Secrets of Pluto’s Largest Moon
16 June 2014

 
This artist rendition shows Pluto and its largest moon, Charon, as they appear in the sky of one of the dwarf planet’s small moons.
Credit: NASA, ESA and G. Bacon (STScI)

Pluto (2,300 km across) is a mysterious distant icy world. It never comes closer to the Sun than 4.4 billion km, nearly 30 times the average Earth-Sun distance. It has a family of five moons, which is a big number of satellites for a dwarf planet.

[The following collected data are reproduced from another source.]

Computed values

Task: estimate the PET-OMat-S (machine-learned potential) result for Au2Pb (space group Fd-3m) (remark: without LO-TO splitting).
Answer: top zone-centre optical mode 168 1/cm

Q: What does GGA-PBEsol give for Ti4CoIr3Sb4 (space group P-43m, no. 215) (remark: without LO-TO splitting)?
A: The top zone-centre optical mode is 292 1/cm.

Task: estimate the rVV10 result for GaAsP2Se6 (space group R3, no. 146) (remark: without LO-TO splitting).
Answer: top zone-centre optical mode 424 1/cm

Task: estimate the PET-OMat-S (machine-learned potential) result for GeGa2Se2Te2 (space group I-4m2, no. 119) (remark: without LO-TO splitting).
Answer: top zone-centre optical mode 183 1/cm

Q: What does PBE+D3(BJ) give for TaSe2 (space group R-3m) (remark: without LO-TO splitting)?
A: The top zone-centre optical mode is 269 1/cm.

Task: estimate the PET-OMat-S (machine-learned potential) result for hcp Y (space group P63/mmc) (-1.2% biaxial strain in the (0001) plane) (remark: without LO-TO splitting).
Answer: top zone-centre optical mode 134 1/cm

Task: estimate the GGA-PBEsol result for lithium gallium oxide (space group R-3m, no. 166) (using the LiInO2 cell parameters) (remark: without LO-TO splitting).
Answer: top zone-centre optical mode 465 1/cm

As measured, GaN (F-43m) has a highest zone-centre phonon of 552 cm⁻¹.
Task: estimate the r²SCAN+D4 result for zinc-blende gallium(III) nitride (remark: without LO-TO splitting).
Answer: top zone-centre optical mode 559 1/cm

Q: What does RPBE give for α-LiAlO2 (space group R-3m) (-1.5% uniaxial strain along [0001], other dimensions held) (remark: without LO-TO splitting)?
A: The top zone-centre optical mode is 698 1/cm.

Measurements on unstrained ZrSiS (tetragonal PbFCl-type, P4/nmm) find a highest zone-centre phonon of 347 cm⁻¹ (single crystal, 300 K, Raman spectroscopy).
Q: What does GGA-PBEsol give for zirconium silicon sulfide (space group P4/nmm, no. 129) (+2.4% equibiaxial strain in (001)) (remark: without LO-TO splitting)?
A: The top zone-centre optical mode is 345 1/cm.

Q: What does SevenNet-l3i5 (machine-learned potential) give for Ag4In (space group P-6m2, no. 187) (remark: without LO-TO splitting)?
A: The top zone-centre optical mode is 153 1/cm.

When unstrained SnO2 (rutile, P42/mnm) is measured, the highest zone-centre phonon is 779.5 cm⁻¹ (powder, 80 K, Raman spectroscopy).
Q: What does GGA-PBEsol give for alpha-PbO2-type stannic oxide (+2% biaxial strain parallel to (010), zero out-of-plane strain) (remark: without LO-TO splitting)?
A: The top zone-centre optical mode is 672 1/cm.

Q: What does GGA-PBEsol give for calcium titanium oxide (space group Pm-3m, no. 221) (using the SrTiO3 cell parameters) (remark: without LO-TO splitting)?
A: The top zone-centre optical mode is 540 1/cm.

In the lab, unstrained SiO2 (P42/mnm) shows a highest zone-centre phonon of 966.2 cm⁻¹ (Raman).
Q: What does GGA-PBE give for beta-quartz silicon dioxide (+4.5% equibiaxial strain in (0001)) (remark: without LO-TO splitting)?
A: The top zone-centre optical mode is 1110 1/cm.

In the lab, TlCl (Pm-3m) shows a zone-centre TO phonon of 63 cm⁻¹ (infrared reflectivity oscillator fit).
Q: What does GGA-PBEsol give for B1 thallium(I) chloride (remark: without LO-TO splitting)?
A: The top zone-centre optical mode is 77 1/cm.

Q: What does PET-OMat-S (machine-learned potential) give for CoPt3GeSi3 (space group Pm, no. 6) (remark: without LO-TO splitting)?
A: The top zone-centre optical mode is 398 1/cm.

Simulation summary

r2SCAN+rVV10 gives Ga$_3$AsS$_3$ in #8 a modulus of rigidity (G) of 31 GPa and an E-modulus of 78 GPa.

DFT (r2SCAN) gives a dilute O dopant in scandium titanium tantalum carbide (Sc$_{17}$Ti$_4$Ta$_4$C$_{21}$) in #2 a solution energy of O on the C site of -7.77 eV, a solution energy of O on the C site at saturation of -0.93 eV and a relaxation volume of O on the C site of -6.3 Å3.

DFT (r2SCAN) gives lanthanum gadolinium aluminum oxide (LaGd$_5$Al$_6$O$_{18}$) in #150 (remark: the magnetic order is undecided) a net spin moment of 0.23 μB per atom.

r2SCAN+U predicts that yttrium copper oxide (Y$_2$Cu$_2$O$_5$) in #6 has a bulk modulus B of 102 GPa.

DFT (r2SCAN) gives AgZn3GaS5 in P1 a bulk modulus B of 74 GPa.

the study of doping limits (r2SCAN+rVV10, against HSE06's band edges) predicts that GaAlSeS in P63mc has an n-type doping limit below the conduction band minimum of -0.27 eV.

r2SCAN+rVV10 predicts that In$_4$GeTe$_4$ in #205 has an atomic volume of 32.4 A^3/atom.

DFT (r2SCAN) gives Bi$_7$SbO$_{12}$ in #6 a theoretical E$_g$^dir of 1.98 eV.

Simulation summary

4H-SiC (P63mc), Si on C's site next to interstitial O, 4H polytype, charge +2, C1 symmetry by r2SCAN → mean distance from O to 3 Si neighbours (for the defect's O) 1.725 Å, bond length Si-O (the 2nd shortest at the defect) 1.724 Å, net spin moment 0 μB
hexagonal Si2W (P6222, hexagonal), uniaxial [1-100] strain of +1% by r2SCAN+rVV10+SOC -> energy relative to the unstrained cell 1.667 meV/atom, uniaxial stress, positive in tension 3.969 GPa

compound & space group & system & functional & remark & result \\
\hline
IGZO & P2/m & Ga$_\text{Zn}$–V$_\text{Zn}$ complex, Ga and Zn ordered in rows, charge 0, spin 1/2, about Cs symmetry, nucleus: In with 6 O at 2.13 to 2.24 Å, 2.22 Å from the atom with the most spin, mean of 2 alike & r2SCAN on HSE06 geometries & this charge is never the stable one & ¹¹⁵In nuclear quadrupole coupling constant 180 MHz; spin density integrated over the atom's Voronoi cell -0.006 electrons \\
α-quartz silica & - & B$_\text{Si}$–F$_\text{O}$ complex, charge 0, C1 symmetry, local vibrational mode: the highest of 5, mainly a stretch of O-B & HSE06 at r2SCAN's lattice & its lab check passed, but had no case like this & mode frequency (harmonic) 1377 cm⁻¹ \\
First-principles data

Q: What does GFN1-xTB (tight binding) give for monoclinic In2GaAlN4 (Cm, no. 8)?
A: The mixing energy relative to Ga3AlN4 and In3AlN4 in the Cm structure is -34.45 meV per atom.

Simulation summary

crystal; case; functional; remark; result
Ru(0001), with a quarter layer of O in hcp hollows (2×2); "surface Ru atom (bonded to H and 9 Ru, and to N and Si of the adsorbate; 1.1 Å below the adsorbate-free surface's top heavy atom; one of 2 alike) beside reacted trisilylamine (split into H4NSi3 (on O and Ru) and 5 × H (on Ru)), coverage 0.99 per nm²"; r2SCAN+rVV10; other products may be lower; "Ru-H bond distance 1.91 Å; Ru-Ru bond length (min) 2.63 Å; longest Ru–Ru bond length 2.83 Å; Ru(surface)-N(adsorbate) bond distance 2.22 Å; Ru(surface)-Si(adsorbate) bond distance 2.43 Å"
bare RuAl(110); "surface Ru atom (bonded to H, 6 Al and 4 Ru; level with the adsorbate-free surface's top heavy atom; one of 2 alike) beside reacted SiH3Cl (split into SiH (on Ru), 2 × H (on Ru) and Cl (on Al and Ru)), coverage 1.00 per nm²"; r2SCAN+rVV10; other products may be lower; "Ru-H bond distance 1.87 Å; shortest Ru–Al bond 2.54 Å; longest Ru–Al bond 2.60 Å; Ru-Ru bond length (min) 2.94 Å; longest Ru–Ru bond length 3.01 Å"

Computed values

- GaInTe2 (space group No. 123): PBE density of states within about 0.2 eV of the Fermi level 0.473 states/eV per atom
- Ni3PdSi2Ti2 (space group No. 25): SCAN density of states within about 0.2 eV of the Fermi level 0.513 states/eV per atom
- Au2Sc (space group No. 191), at 3 GPa: WC density of states within about 0.2 eV of the Fermi level 0.792 states/eV per atom, mean Fermi velocity 4.294 10⁵ m/s
- CdCu (space group No. 38), on the lattice of AuCu: PBEsol density of states within about 0.2 eV of the Fermi level 0.301 states/eV per atom, mean Fermi velocity 12.45 10⁵ m/s
- Ti4Si3Ge (space group P2/m): revPBE density of states within about 0.2 eV of the Fermi level 0.555 states/eV per atom
- B1 CGe, +1.5% biaxial strain in the (001) plane: LDA density of states within about 0.2 eV of the Fermi level 0.437 states/eV per atom, mean Fermi velocity 6.861 10⁵ m/s, energy relative to the unstrained cell 4.561 meV/atom, mean in-plane stress, positive in tension 4.817 GPa
- Pt (space group No. 229): MS2 density of states within about 0.2 eV of the Fermi level 0.884 states/eV per atom, mean Fermi velocity 7.408 10⁵ m/s, energy relative to the fcc structure 100.0 meV/atom
- cubic perovskite LaO3Ti: r2SCAN+rVV10 density of states within about 0.2 eV of the Fermi level 0.401 states/eV per atom
- CdHgTe2 (space group No. 123): PBE density of states within about 0.2 eV of the Fermi level 0.491 states/eV per atom, mean Fermi velocity 6.265 10⁵ m/s
- MnCoNi (space group P3m1): r2SCAN density of states within about 0.2 eV of the Fermi level 0.902 states/eV per atom, mean Fermi velocity 3.129 10⁵ m/s, spin polarisation near the Fermi level -70.55 %, largest spin moment on one atom 3.519 μB
- AsNb2P (space group No. 44), +4.5% shear strain between [010] and [100]: rSCAN (remark: doubtful) density of states within about 0.2 eV of the Fermi level 0.155 states/eV per atom, mean Fermi velocity 3.203 10⁵ m/s
- NiCuAl2 (space group P2/m), +0.5% biaxial strain in the (001) plane: WC density of states within about 0.2 eV of the Fermi level 0.364 states/eV per atom, mean Fermi velocity 6.663 10⁵ m/s
- GeSi2Sn (space group No. 160), -1.2% biaxial strain in the (0001) plane: PBEsol density of states within about 0.2 eV of the Fermi level 0.098 states/eV per atom, energy relative to the unstrained cell 3.456 meV/atom, mean in-plane stress, positive in tension -1.849 GPa
- Au2Ge2Te5 (space group No. 164): r2SCAN (remark: doubtful) density of states within about 0.2 eV of the Fermi level 0.390 states/eV per atom
- CoPt2NiSi4 (space group Pm): MS2 density of states within about 0.2 eV of the Fermi level 0.289 states/eV per atom
- Nb3TaCN2 (space group I4mm), at 6 GPa: AM05 density of states within about 0.2 eV of the Fermi level 0.443 states/eV per atom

Intriguingly, a new, NASA-sponsored study has revealed that Pluto’s largest moon, Charon (1,200 km across), may have had an ocean of liquid water beneath its crust.

According to the recently published study, if the icy surface of Charon is cracked, analysis of the fractures could reveal if its interior was warm, probably even warm enough to have sustained a subterranean layer of liquid water.

Interestingly, some moons around the outer gas giant planets, such as Jupiter's moon Europa and Saturn's moon Enceladus, have cracked surfaces, hinting for underground oceans.

In Charon's case, this study finds that a past highly eccentric orbit of Charon around Pluto could have heated the moon’s interior, and caused fractures on its surface, due to the influence of Pluto’s gravity on Charon. Charon is a relatively massive moon, about one-eighth the mass of Pluto. This is unusual among the planetary moons. For instance, the Earth (12,756 km across) is 81 times more massive than the Moon (3,476 km across), and Jupiter (143,000 km across), the largest planet, is thousands of times more massive than Ganymede (5,250 km across), its largest moon.

Because of its remoteness and small size, observing Pluto from Earth is very difficult. However, planetary scientists eagerly await the arrival of NASA’s New Horizons spacecraft at Pluto, due in July 2015. New Horizons will be the first probe ever to visit the Pluto system. It is expected to provide detailed images of Pluto and Charon.